[[ Provided passage, beginning ]]

Labor Protests -- Gilded Age
Strikes have played a significant role in the economic, political, and social life of the United
States throughout its history. From strikes by shoemakers, printers, bakers, and other
artisans in the era of the Revolution through the bitter airline strikes two centuries later,
workers repeatedly tried to defend or improve their living and working conditions by
collectively refusing to work until specific demands were met.
Since the early 1880s, when reliable statistics were first compiled, American workers have
struck with a frequency roughly equal to that of their peers in Europe. Strikes in the United
States, however, have tended to last longer than elsewhere, with a mean duration between
1881 and 1974 of twenty days. Accordingly, the total number of workdays lost in strikes
proportionate to the size of the work force has been higher in the United States than almost
anywhere else in the world.
The United States also has had the bloodiest labor history of any industrial nation. The first
strike fatalities were two New York tailors, killed in 1850 by police dispersing a crowd of
strikers. Since then, according to one estimate, well over seven hundred people - mostly
strikers - have died in strike-related violence, and the total may be much higher. Some died
in famous incidents, such as the 1913 Ludlow Massacre, when National Guardsmen attacked a tent colony of striking Colorado miners, or the 1937 Memorial Day Massacre,
when ten supporters of a steel strike were killed by Chicago police. Most, however, died in
little-noted confrontations with company guards, private detectives, scabs, or police.
Although wage disputes have been the single most common cause of strikes, workers have
walked off their jobs for many reasons, including efforts to win union recognition, shorten
the workday, gain or defend control over the work process, improve working conditions,
and protest the disciplining of unionists. Strikes have been called to exclude nonwhites or
women from jobs and, more rarely, to protest racial discrimination. Unlike elsewhere,
political strikes over non-work-related issues have been uncommon.
Strikes have played a major role in both the rise and fall of unions (though many have
occurred without union involvement). Often strikes have stimulated the formation of new
unions or union federations. The first citywide labor federations, formed in the 1820s and
1830s, grew out of strikes by artisans seeking to shorten their workday. Over a century
later, the Congress of Industrial Organizations (CIO) was indirectly an outgrowth of a wave
of strikes by industrial workers. Conversely, failed strikes have destroyed many unions. The
American Railway Union, for example, was unable to survive the defeat of its 1894 strike
against the Pullman Car Company. More recently, the mass firing of striking air traffic
controllers by the Reagan administration led to the demise of the Professional Air Traffic
Controllers Organization.
The great strike--The Sixth
Maryland Regiment fighting its way through Baltimore," Harper's
Weekly, August 11, 1877. Police, state militia, and federal
troops battled strikers in dozens of cities and towns, leaving more than a
hundred dead and thousands wounded.
The Great Strike, 1877:
http://dig.lib.niu.edu/gildedage/narr4.html
- In the era of dramatic industrialization following
the Civil War, the most powerful of the big business corporations were the
railroad companies. In order to protect their profits during the economic
depression that had begun in 1873, they companies had reduced the pay of
railroad workers by ten percent.

[[ Provided passage, end ]]

_What this task involves_. According to the passage on labor protests, what was the mean duration of strikes in the United States between 1881 and 1974?

[[ Supplied information, beginning ]]

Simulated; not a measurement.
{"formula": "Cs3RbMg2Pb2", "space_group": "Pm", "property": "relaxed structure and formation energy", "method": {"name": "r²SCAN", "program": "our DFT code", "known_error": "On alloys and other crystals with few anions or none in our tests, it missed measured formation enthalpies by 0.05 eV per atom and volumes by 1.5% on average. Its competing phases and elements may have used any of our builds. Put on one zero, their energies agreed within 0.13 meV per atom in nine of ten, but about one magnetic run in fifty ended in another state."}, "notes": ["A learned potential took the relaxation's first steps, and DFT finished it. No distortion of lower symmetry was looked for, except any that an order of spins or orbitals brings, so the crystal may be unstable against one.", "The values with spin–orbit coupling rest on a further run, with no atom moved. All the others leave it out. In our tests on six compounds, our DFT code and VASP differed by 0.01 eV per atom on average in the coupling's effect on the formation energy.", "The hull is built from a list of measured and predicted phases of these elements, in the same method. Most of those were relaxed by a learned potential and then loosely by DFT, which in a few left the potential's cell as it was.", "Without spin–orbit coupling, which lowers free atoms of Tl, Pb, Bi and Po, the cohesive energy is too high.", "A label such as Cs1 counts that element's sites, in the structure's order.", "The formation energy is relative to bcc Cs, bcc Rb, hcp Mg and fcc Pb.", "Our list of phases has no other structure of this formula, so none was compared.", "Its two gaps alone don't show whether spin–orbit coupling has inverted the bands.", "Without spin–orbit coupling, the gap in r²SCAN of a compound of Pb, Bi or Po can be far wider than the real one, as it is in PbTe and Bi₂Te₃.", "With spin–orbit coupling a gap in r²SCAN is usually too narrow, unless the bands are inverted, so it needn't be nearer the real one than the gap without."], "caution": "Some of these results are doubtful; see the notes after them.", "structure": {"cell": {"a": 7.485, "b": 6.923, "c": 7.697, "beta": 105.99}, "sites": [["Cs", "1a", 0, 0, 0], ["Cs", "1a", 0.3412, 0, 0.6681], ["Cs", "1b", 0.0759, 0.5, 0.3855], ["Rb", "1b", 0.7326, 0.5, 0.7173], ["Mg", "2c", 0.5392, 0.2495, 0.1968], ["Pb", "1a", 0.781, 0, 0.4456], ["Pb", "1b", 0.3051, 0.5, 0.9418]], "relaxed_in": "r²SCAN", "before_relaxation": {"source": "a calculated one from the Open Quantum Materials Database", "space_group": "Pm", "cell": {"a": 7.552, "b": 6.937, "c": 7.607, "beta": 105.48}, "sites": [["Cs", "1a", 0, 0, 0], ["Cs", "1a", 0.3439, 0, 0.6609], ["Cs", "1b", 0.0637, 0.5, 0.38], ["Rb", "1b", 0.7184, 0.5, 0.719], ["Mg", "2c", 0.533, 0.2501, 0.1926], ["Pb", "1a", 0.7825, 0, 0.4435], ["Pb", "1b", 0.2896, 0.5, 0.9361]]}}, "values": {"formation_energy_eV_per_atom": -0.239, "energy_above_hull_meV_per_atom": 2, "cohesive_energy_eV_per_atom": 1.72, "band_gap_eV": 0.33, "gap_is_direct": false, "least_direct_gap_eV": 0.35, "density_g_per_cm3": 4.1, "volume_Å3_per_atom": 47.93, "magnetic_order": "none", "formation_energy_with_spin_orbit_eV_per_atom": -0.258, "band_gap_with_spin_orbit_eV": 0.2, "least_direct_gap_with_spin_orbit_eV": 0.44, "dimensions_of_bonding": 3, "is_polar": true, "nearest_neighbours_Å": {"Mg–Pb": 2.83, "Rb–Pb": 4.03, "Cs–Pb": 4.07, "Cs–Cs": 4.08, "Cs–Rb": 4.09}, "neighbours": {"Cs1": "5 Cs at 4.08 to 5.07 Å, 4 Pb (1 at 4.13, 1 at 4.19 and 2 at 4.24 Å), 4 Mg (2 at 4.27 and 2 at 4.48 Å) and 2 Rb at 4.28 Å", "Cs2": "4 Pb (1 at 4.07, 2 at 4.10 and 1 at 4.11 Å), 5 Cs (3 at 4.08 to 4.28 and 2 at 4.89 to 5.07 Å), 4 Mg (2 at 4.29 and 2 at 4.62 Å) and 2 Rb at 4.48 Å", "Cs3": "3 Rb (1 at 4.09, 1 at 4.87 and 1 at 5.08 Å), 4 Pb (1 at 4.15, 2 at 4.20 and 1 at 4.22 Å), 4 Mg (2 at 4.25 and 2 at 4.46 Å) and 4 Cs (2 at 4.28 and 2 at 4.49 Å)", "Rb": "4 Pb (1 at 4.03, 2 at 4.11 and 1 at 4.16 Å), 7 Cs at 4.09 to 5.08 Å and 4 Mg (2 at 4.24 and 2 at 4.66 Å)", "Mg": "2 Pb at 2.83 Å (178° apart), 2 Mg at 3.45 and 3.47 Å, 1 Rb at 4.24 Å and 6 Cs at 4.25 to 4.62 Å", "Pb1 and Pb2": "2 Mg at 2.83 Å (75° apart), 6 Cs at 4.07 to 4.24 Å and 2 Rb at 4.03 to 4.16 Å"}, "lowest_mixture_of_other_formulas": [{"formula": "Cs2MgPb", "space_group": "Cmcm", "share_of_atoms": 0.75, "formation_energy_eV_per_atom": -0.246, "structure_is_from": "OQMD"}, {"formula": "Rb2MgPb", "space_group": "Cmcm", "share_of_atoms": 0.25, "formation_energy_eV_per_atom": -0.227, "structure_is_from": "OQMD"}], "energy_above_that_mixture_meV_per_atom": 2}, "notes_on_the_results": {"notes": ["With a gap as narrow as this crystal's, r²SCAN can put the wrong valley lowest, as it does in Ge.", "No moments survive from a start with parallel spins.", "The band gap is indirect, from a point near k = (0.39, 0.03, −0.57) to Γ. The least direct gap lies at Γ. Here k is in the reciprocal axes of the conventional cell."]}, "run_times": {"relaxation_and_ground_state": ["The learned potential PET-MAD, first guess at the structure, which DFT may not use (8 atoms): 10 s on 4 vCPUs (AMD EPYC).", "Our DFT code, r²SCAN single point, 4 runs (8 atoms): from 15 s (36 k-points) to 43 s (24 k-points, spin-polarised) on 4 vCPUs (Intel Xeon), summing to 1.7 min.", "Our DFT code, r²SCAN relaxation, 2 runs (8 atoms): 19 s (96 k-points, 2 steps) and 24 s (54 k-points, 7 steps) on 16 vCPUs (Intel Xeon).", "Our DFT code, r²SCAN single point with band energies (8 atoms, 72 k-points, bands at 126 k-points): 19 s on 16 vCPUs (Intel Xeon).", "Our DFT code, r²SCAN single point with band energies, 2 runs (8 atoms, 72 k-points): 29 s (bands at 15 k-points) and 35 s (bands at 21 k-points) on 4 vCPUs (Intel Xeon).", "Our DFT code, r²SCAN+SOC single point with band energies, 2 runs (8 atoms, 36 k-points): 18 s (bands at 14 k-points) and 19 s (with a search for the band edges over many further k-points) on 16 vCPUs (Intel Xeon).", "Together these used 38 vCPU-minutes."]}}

[[ Supplied information, end ]]

_Your response_. Twenty days.